Aim of the exercise: Lines in which "highest" appears should be pulled from the data below.

Data for this task:

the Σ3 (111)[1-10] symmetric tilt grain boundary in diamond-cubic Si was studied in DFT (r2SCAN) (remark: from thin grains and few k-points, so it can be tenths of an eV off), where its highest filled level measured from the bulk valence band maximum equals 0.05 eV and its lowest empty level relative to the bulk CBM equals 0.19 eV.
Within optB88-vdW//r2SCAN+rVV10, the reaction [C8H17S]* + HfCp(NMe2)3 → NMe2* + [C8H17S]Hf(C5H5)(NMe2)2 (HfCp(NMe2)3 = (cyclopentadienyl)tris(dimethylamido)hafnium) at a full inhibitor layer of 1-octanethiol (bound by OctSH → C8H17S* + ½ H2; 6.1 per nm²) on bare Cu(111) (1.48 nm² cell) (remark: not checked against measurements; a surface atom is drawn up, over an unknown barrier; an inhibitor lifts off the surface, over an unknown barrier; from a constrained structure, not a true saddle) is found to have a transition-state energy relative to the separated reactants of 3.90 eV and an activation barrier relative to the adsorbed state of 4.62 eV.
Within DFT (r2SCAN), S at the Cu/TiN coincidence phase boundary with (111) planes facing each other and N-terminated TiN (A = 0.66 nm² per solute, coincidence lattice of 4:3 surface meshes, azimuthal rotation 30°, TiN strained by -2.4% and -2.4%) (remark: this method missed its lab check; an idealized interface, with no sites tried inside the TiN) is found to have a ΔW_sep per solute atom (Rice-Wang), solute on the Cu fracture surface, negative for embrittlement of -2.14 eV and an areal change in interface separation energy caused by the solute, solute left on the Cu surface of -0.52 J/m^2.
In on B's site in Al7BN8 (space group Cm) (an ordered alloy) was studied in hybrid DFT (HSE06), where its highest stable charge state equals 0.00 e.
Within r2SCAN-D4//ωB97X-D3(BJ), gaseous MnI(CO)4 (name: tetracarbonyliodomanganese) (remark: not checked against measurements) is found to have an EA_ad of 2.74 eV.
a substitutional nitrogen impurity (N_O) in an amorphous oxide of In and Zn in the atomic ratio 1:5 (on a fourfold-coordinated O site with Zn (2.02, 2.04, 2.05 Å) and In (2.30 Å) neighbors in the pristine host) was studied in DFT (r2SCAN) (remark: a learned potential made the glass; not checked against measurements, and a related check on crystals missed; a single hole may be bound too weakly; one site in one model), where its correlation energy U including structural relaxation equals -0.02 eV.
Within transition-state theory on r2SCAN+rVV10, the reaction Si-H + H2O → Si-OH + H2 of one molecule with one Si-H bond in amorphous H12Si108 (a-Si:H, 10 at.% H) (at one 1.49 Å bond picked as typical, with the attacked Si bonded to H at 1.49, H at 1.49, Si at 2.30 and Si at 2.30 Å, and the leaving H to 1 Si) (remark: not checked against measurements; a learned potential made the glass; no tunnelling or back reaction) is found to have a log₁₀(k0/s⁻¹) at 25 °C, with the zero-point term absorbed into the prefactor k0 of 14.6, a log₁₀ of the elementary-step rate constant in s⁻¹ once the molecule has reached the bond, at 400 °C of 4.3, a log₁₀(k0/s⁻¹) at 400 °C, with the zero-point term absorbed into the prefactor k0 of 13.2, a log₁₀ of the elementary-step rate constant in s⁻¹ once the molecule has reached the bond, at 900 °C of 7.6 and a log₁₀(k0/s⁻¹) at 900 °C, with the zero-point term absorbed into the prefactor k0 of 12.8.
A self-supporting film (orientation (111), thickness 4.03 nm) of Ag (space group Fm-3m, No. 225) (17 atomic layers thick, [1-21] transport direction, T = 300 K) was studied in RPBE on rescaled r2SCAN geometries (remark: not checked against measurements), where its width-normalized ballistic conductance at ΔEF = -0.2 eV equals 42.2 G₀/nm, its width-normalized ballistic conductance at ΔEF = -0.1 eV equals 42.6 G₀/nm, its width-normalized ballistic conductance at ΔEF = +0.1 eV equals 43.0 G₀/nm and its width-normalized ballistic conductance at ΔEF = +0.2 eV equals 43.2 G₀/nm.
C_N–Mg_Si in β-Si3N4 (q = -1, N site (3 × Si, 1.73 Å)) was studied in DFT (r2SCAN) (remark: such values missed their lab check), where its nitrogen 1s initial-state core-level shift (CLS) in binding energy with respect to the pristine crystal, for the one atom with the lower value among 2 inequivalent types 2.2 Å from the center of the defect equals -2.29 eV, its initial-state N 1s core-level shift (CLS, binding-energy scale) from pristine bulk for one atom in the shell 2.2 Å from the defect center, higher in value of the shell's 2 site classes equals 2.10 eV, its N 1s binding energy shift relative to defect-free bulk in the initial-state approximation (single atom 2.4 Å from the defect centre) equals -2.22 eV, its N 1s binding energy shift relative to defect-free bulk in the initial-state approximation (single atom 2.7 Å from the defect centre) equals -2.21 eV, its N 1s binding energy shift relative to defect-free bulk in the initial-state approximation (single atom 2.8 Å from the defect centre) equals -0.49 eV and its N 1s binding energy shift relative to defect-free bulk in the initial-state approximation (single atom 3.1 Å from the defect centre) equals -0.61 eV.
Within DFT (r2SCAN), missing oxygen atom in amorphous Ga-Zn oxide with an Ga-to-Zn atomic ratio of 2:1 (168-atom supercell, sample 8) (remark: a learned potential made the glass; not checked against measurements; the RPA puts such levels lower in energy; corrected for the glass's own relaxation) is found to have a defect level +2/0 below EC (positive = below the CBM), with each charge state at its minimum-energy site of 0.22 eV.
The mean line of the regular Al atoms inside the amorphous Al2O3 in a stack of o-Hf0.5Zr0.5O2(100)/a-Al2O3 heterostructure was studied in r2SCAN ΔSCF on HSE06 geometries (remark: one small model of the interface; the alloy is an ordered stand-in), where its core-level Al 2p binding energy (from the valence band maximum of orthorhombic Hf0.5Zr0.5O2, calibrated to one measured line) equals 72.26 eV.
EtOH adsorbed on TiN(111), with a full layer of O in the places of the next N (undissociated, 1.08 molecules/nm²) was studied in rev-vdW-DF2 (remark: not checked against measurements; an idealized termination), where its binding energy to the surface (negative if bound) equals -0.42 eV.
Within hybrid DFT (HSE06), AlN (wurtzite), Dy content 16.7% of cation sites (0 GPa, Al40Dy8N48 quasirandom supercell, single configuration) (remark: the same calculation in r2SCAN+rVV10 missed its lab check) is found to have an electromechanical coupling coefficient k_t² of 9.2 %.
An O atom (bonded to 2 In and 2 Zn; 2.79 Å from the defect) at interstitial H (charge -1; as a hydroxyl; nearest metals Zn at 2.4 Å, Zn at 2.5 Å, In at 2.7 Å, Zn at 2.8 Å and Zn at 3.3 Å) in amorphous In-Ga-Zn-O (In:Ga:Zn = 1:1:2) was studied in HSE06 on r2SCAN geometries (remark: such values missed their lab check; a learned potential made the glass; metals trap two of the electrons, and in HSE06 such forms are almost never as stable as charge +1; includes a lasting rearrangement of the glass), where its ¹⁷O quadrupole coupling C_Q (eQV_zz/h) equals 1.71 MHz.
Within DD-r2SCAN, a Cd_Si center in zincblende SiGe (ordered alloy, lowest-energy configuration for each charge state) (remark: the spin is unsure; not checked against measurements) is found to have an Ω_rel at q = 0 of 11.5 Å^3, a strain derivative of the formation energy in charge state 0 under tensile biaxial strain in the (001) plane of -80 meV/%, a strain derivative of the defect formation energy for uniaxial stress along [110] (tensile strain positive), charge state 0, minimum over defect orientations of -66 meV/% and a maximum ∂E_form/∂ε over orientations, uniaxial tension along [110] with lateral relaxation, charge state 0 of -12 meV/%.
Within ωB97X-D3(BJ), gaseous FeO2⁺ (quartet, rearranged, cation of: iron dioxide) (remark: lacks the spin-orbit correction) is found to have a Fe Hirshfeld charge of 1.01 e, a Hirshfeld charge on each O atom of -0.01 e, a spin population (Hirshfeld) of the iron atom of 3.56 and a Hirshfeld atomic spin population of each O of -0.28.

...

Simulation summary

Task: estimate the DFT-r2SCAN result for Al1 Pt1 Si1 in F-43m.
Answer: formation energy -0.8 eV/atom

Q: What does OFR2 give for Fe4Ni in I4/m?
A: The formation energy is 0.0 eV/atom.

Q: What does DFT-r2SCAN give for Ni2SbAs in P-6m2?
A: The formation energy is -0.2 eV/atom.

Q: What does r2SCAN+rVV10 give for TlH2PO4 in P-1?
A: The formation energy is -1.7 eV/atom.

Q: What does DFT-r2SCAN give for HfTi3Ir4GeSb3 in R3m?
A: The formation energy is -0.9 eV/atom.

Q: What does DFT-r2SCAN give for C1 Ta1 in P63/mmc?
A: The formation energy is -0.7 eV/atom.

--

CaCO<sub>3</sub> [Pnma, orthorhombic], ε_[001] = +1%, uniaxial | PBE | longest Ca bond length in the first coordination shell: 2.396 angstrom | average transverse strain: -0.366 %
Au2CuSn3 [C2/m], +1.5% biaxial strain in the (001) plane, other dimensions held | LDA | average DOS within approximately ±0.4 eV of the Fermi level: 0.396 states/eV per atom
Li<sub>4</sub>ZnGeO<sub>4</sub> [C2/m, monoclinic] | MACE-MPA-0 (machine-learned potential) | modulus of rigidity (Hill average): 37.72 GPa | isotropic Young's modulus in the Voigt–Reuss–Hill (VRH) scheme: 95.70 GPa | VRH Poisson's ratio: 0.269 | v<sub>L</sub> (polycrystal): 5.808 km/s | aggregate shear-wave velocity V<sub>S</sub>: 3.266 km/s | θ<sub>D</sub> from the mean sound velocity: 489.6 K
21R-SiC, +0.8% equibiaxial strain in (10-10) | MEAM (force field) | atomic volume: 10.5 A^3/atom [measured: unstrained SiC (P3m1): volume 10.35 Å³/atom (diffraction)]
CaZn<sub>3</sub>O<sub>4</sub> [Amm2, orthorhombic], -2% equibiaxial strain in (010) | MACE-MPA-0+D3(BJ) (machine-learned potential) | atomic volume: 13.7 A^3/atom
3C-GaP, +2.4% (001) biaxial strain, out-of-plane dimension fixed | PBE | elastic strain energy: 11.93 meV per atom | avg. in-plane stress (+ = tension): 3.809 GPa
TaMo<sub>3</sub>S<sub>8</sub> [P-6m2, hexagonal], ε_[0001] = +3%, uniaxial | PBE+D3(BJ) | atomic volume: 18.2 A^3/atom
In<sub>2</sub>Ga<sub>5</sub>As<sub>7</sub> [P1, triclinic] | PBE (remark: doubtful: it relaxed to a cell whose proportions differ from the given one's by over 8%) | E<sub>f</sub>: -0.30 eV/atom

Expected answer:
the Σ3 (111)[1-10] symmetric tilt grain boundary in diamond-cubic Si was studied in DFT (r2SCAN) (remark: from thin grains and few k-points, so it can be tenths of an eV off), where its highest filled level measured from the bulk valence band maximum equals 0.05 eV and its lowest empty level relative to the bulk CBM equals 0.19 eV.
In on B's site in Al7BN8 (space group Cm) (an ordered alloy) was studied in hybrid DFT (HSE06), where its highest stable charge state equals 0.00 e.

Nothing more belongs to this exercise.